* Task directions: Write out exactly what each line says, starting with the first line below and ending on the one with "D_calc: 7.32 g/cc".

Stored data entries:
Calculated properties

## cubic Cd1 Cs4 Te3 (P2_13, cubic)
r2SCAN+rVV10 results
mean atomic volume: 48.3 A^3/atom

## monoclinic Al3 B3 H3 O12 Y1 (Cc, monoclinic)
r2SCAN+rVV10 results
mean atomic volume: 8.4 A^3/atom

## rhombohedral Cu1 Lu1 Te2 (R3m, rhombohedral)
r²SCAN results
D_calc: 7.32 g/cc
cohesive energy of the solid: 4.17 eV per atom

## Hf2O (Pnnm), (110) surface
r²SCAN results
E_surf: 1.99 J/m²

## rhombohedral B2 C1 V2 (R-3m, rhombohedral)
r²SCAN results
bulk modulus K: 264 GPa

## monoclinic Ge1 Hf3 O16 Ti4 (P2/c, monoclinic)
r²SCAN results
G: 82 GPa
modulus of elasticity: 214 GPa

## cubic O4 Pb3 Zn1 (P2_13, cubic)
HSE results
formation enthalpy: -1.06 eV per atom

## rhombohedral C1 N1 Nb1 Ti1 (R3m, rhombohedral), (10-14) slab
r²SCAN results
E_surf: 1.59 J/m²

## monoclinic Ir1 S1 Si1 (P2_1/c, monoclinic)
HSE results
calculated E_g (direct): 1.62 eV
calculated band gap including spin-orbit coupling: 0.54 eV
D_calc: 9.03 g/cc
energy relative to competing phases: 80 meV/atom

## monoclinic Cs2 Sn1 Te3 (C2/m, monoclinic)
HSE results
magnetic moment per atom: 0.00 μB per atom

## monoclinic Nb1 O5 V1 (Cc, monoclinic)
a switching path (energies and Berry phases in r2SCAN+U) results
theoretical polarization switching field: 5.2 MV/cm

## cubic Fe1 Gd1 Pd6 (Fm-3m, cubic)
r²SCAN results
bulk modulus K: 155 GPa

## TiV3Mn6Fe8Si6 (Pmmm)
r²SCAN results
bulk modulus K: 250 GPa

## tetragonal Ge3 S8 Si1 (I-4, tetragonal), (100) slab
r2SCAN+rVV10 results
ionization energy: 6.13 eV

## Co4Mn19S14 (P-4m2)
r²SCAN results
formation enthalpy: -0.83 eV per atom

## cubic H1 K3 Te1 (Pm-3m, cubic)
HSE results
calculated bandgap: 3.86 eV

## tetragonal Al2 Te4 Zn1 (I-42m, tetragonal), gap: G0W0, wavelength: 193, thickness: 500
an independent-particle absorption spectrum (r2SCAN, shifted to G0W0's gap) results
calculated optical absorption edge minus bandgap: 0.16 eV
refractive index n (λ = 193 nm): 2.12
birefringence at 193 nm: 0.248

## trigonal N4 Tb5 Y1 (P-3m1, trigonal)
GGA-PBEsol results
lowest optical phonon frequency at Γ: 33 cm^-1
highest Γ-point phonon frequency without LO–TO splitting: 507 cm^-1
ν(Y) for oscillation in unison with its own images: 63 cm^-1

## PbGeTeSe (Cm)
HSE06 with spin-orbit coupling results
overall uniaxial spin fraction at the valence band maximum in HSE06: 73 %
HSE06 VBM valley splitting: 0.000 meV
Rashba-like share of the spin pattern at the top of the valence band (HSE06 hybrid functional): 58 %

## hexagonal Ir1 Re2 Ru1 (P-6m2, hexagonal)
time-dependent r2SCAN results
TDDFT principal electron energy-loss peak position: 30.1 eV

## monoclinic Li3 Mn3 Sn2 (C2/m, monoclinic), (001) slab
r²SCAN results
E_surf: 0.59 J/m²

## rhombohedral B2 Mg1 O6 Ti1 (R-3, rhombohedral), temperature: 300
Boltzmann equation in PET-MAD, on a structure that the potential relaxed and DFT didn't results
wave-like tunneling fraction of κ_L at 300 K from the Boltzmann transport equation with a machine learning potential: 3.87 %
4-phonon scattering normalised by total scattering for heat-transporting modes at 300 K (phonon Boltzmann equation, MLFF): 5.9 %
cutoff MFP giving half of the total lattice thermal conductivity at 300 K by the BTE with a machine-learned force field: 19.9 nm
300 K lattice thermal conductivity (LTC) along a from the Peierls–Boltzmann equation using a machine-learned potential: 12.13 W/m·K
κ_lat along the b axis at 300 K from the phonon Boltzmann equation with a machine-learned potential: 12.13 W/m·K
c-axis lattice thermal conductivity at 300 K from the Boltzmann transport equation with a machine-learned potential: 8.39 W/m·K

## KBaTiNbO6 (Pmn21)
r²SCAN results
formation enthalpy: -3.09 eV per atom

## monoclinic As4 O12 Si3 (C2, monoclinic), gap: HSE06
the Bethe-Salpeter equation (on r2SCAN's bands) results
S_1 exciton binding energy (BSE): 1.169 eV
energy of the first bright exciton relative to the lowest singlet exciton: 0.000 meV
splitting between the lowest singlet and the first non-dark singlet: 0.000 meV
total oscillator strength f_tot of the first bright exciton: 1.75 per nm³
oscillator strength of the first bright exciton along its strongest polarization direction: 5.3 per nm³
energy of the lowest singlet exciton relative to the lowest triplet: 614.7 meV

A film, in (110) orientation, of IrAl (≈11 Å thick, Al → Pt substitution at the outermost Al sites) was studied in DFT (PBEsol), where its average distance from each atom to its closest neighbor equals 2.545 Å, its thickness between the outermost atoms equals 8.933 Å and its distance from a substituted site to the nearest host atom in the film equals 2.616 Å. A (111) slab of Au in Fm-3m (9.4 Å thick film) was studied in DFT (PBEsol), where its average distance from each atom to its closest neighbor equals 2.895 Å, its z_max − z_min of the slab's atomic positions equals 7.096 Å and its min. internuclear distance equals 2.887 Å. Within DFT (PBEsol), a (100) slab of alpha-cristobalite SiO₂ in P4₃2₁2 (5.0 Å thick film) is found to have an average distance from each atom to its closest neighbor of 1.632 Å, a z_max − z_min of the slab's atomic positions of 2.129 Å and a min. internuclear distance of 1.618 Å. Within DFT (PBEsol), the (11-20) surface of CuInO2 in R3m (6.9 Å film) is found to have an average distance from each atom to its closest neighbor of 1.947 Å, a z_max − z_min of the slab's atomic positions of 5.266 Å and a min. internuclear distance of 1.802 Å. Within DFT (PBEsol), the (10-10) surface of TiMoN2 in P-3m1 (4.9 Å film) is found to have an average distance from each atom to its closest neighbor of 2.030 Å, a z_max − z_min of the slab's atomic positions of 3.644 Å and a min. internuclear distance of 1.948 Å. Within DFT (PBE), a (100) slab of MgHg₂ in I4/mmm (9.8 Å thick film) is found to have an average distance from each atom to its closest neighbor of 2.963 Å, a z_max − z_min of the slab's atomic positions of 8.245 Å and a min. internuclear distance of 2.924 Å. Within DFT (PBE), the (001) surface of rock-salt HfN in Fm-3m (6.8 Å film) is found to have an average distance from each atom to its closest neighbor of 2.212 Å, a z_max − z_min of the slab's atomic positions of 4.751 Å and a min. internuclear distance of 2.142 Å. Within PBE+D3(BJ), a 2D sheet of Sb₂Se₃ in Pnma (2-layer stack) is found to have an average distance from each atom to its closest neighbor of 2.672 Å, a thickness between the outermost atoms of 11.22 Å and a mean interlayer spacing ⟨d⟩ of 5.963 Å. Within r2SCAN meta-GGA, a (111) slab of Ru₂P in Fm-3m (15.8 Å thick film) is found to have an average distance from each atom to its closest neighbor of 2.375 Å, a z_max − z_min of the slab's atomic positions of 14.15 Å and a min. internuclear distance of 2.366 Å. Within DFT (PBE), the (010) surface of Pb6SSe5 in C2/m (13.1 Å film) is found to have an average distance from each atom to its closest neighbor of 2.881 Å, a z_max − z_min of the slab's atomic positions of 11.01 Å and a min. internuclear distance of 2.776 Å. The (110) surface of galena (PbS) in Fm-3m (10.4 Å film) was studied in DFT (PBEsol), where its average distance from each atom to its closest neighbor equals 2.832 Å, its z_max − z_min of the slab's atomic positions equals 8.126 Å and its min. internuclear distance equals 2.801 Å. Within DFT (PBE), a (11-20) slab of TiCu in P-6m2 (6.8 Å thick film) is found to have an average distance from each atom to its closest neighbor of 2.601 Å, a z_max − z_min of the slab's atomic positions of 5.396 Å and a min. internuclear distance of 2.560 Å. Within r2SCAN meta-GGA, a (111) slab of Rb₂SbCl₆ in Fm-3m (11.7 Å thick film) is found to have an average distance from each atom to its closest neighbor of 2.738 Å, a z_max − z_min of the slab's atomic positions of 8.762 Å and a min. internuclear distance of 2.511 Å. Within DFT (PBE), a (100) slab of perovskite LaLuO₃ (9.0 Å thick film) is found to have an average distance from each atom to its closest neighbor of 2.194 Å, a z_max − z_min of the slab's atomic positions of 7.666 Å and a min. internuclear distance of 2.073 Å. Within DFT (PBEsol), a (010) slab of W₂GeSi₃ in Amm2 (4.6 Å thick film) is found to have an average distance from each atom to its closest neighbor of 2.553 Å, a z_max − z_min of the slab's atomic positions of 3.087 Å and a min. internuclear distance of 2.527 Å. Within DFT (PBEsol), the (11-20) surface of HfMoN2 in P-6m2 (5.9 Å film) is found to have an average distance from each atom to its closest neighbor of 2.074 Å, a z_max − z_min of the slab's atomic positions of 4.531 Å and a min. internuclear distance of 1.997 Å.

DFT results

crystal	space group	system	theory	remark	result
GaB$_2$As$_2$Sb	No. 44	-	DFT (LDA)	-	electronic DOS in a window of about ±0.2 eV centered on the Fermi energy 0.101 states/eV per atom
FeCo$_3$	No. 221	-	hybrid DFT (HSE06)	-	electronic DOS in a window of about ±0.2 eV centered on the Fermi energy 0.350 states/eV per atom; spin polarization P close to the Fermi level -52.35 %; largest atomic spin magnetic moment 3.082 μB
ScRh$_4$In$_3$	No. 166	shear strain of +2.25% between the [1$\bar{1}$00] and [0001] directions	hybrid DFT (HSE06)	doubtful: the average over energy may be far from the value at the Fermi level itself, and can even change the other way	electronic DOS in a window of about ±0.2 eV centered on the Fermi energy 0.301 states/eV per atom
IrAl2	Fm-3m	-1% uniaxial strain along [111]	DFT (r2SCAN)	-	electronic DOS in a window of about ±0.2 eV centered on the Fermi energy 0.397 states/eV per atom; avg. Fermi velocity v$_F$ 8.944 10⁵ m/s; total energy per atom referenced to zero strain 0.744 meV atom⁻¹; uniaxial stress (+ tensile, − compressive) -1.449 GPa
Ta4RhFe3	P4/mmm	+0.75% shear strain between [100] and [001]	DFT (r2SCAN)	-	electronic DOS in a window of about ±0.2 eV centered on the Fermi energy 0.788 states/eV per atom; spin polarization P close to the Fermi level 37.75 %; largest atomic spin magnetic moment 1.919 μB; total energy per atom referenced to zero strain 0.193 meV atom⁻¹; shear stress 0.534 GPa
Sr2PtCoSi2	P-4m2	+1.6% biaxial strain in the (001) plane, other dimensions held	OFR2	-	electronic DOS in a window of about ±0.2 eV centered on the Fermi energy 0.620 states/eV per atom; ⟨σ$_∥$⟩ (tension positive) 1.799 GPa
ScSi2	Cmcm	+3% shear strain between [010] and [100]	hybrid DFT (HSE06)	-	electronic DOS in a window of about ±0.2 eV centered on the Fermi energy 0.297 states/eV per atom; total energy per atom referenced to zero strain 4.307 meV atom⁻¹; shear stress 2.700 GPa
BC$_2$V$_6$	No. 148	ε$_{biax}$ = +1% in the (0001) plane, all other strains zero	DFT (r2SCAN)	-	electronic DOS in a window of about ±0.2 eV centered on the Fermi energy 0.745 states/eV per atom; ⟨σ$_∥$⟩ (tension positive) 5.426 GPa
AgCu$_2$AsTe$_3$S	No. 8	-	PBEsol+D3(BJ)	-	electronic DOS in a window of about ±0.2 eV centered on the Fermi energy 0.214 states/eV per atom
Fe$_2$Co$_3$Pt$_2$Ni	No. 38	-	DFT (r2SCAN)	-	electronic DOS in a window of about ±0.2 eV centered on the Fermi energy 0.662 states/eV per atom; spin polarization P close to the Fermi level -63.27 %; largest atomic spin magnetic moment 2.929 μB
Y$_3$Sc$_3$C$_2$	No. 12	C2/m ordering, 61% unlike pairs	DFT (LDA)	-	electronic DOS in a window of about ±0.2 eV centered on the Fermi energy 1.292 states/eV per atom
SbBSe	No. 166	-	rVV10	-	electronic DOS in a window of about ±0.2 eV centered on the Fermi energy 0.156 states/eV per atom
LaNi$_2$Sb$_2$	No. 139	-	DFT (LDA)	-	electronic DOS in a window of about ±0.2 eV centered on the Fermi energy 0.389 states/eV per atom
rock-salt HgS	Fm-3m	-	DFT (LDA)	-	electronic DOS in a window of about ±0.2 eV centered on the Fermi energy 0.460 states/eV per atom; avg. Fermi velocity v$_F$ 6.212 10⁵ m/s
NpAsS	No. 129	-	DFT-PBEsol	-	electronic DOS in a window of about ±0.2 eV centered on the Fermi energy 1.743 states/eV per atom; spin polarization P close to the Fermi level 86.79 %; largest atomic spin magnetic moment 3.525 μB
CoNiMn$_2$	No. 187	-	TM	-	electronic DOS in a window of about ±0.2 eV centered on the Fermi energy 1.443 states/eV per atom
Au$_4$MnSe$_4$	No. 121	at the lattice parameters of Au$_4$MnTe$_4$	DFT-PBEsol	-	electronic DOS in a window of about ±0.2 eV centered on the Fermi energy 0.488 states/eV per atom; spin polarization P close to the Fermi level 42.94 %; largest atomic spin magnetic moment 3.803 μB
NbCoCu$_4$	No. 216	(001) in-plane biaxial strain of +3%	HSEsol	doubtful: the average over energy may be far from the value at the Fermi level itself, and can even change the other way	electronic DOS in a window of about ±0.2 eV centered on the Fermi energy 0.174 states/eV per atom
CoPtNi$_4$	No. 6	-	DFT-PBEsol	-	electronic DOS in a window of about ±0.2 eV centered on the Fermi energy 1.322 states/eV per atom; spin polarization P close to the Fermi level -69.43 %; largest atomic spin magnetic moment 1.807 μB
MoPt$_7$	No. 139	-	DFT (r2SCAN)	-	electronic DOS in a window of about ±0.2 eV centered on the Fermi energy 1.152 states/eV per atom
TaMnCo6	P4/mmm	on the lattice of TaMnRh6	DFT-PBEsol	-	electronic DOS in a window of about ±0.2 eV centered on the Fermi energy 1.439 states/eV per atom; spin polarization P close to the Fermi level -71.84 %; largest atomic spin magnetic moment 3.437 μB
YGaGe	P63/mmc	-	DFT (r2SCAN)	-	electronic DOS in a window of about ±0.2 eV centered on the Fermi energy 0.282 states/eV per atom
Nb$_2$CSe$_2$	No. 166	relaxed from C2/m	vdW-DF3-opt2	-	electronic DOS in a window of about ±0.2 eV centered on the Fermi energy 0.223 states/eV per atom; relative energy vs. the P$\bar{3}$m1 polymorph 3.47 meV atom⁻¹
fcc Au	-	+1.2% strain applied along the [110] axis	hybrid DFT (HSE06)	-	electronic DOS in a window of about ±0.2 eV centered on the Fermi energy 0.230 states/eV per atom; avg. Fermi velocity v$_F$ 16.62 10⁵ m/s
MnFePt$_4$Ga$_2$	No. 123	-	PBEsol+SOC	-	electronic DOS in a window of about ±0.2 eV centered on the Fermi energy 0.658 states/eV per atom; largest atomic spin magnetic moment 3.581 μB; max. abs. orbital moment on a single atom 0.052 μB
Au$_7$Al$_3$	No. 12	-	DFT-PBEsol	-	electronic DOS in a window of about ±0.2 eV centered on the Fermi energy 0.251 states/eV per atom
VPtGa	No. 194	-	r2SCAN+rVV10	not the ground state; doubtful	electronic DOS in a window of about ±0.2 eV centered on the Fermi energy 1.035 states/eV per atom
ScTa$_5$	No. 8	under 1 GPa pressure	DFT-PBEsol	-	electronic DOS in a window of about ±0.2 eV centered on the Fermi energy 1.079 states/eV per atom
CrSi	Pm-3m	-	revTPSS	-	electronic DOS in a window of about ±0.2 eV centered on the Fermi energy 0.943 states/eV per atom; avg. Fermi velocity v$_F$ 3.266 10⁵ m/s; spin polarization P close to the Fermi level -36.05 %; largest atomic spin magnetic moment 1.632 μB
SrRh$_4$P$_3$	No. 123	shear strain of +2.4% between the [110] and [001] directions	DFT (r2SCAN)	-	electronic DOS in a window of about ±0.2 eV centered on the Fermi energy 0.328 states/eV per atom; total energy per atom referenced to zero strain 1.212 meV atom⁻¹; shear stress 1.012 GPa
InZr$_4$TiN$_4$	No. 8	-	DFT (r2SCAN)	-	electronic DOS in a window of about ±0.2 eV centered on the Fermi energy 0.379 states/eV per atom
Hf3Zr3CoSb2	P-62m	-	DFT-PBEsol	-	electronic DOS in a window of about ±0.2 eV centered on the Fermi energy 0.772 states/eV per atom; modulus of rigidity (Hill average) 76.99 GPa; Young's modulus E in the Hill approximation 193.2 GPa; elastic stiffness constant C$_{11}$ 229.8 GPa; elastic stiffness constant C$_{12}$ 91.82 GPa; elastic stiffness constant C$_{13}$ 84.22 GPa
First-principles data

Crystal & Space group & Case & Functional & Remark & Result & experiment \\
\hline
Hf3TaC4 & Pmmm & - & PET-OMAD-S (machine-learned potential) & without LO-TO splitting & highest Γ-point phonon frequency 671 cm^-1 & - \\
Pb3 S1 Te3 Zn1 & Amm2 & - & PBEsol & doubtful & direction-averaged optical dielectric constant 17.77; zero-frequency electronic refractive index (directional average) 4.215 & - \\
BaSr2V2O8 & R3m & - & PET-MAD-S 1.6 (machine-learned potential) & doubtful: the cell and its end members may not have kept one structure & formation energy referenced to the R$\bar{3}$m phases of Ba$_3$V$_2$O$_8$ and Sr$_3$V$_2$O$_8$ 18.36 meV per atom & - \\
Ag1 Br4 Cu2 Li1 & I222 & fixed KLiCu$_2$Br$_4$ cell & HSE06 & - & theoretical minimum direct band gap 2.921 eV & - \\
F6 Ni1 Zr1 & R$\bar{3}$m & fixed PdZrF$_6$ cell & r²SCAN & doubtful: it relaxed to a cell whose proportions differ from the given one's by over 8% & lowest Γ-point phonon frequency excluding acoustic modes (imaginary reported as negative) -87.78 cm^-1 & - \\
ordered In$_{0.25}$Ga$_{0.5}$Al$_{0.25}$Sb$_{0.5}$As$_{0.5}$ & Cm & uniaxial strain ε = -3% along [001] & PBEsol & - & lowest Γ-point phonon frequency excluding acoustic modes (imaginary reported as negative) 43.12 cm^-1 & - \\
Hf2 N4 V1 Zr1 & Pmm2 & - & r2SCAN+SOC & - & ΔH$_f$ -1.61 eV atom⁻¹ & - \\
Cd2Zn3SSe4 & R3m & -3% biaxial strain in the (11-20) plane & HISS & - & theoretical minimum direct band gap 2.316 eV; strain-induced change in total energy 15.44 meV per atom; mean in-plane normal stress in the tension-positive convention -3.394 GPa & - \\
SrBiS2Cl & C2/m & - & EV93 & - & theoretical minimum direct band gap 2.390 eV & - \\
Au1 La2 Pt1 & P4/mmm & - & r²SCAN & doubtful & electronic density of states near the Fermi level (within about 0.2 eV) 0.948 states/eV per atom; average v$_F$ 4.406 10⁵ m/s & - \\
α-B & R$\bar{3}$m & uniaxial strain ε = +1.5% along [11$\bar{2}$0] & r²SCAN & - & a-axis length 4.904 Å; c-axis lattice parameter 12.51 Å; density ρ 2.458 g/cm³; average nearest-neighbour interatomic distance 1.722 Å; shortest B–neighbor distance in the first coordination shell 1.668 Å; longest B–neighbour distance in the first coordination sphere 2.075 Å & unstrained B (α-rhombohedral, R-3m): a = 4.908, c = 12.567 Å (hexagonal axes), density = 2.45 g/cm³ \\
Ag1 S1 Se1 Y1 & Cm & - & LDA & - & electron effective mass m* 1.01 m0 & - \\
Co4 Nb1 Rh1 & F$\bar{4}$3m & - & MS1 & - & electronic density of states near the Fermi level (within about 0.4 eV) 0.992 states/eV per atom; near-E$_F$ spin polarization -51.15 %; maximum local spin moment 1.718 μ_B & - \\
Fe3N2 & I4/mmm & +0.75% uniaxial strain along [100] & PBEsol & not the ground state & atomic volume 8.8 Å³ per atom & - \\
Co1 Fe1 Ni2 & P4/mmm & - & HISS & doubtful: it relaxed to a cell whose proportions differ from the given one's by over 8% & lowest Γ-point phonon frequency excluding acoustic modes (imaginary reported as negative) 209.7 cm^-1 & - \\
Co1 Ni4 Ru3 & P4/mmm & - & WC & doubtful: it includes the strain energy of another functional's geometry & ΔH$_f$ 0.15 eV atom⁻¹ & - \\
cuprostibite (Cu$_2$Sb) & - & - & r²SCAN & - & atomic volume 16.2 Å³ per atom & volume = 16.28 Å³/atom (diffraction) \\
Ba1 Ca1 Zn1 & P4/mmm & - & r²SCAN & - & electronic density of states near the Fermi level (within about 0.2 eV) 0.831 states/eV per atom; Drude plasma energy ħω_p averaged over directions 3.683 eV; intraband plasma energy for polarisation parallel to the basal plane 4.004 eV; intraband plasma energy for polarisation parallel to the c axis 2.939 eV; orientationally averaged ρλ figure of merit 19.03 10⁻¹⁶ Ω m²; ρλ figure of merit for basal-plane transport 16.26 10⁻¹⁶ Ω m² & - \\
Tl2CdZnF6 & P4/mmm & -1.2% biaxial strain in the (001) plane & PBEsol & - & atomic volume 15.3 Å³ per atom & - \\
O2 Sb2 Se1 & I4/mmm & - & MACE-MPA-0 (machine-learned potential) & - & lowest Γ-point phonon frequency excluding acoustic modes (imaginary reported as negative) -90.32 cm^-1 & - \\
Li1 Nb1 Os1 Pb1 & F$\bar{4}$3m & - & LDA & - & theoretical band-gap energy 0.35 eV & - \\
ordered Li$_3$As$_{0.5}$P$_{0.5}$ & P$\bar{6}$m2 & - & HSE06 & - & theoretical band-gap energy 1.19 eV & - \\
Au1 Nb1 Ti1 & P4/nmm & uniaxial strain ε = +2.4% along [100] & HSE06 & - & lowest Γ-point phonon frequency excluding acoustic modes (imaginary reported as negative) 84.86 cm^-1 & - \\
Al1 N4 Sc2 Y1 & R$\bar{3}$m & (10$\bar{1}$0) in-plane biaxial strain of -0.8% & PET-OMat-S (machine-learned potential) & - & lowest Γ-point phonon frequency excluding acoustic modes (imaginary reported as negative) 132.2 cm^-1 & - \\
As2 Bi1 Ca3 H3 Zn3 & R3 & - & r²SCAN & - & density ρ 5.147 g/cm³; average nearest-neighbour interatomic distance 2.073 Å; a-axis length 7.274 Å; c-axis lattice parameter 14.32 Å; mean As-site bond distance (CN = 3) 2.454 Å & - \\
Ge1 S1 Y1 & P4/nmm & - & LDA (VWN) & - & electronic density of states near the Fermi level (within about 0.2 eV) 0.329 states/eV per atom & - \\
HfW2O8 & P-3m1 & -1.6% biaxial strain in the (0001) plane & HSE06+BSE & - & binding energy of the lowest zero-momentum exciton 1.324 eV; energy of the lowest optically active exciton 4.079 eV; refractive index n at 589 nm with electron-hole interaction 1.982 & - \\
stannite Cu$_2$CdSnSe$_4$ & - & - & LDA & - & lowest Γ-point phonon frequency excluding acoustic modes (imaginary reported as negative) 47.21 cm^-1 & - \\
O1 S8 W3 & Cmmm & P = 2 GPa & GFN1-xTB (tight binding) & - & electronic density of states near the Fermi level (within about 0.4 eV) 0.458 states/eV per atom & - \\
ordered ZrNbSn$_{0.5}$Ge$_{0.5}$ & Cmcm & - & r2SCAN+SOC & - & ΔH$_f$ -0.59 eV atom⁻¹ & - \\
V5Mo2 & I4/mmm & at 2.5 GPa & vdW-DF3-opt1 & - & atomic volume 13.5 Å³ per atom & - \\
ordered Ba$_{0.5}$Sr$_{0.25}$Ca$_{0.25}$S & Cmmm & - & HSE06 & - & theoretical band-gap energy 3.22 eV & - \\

* Expected answer:
Calculated properties

## cubic Cd1 Cs4 Te3 (P2_13, cubic)
r2SCAN+rVV10 results
mean atomic volume: 48.3 A^3/atom

## monoclinic Al3 B3 H3 O12 Y1 (Cc, monoclinic)
r2SCAN+rVV10 results
mean atomic volume: 8.4 A^3/atom

## rhombohedral Cu1 Lu1 Te2 (R3m, rhombohedral)
r²SCAN results
D_calc: 7.32 g/cc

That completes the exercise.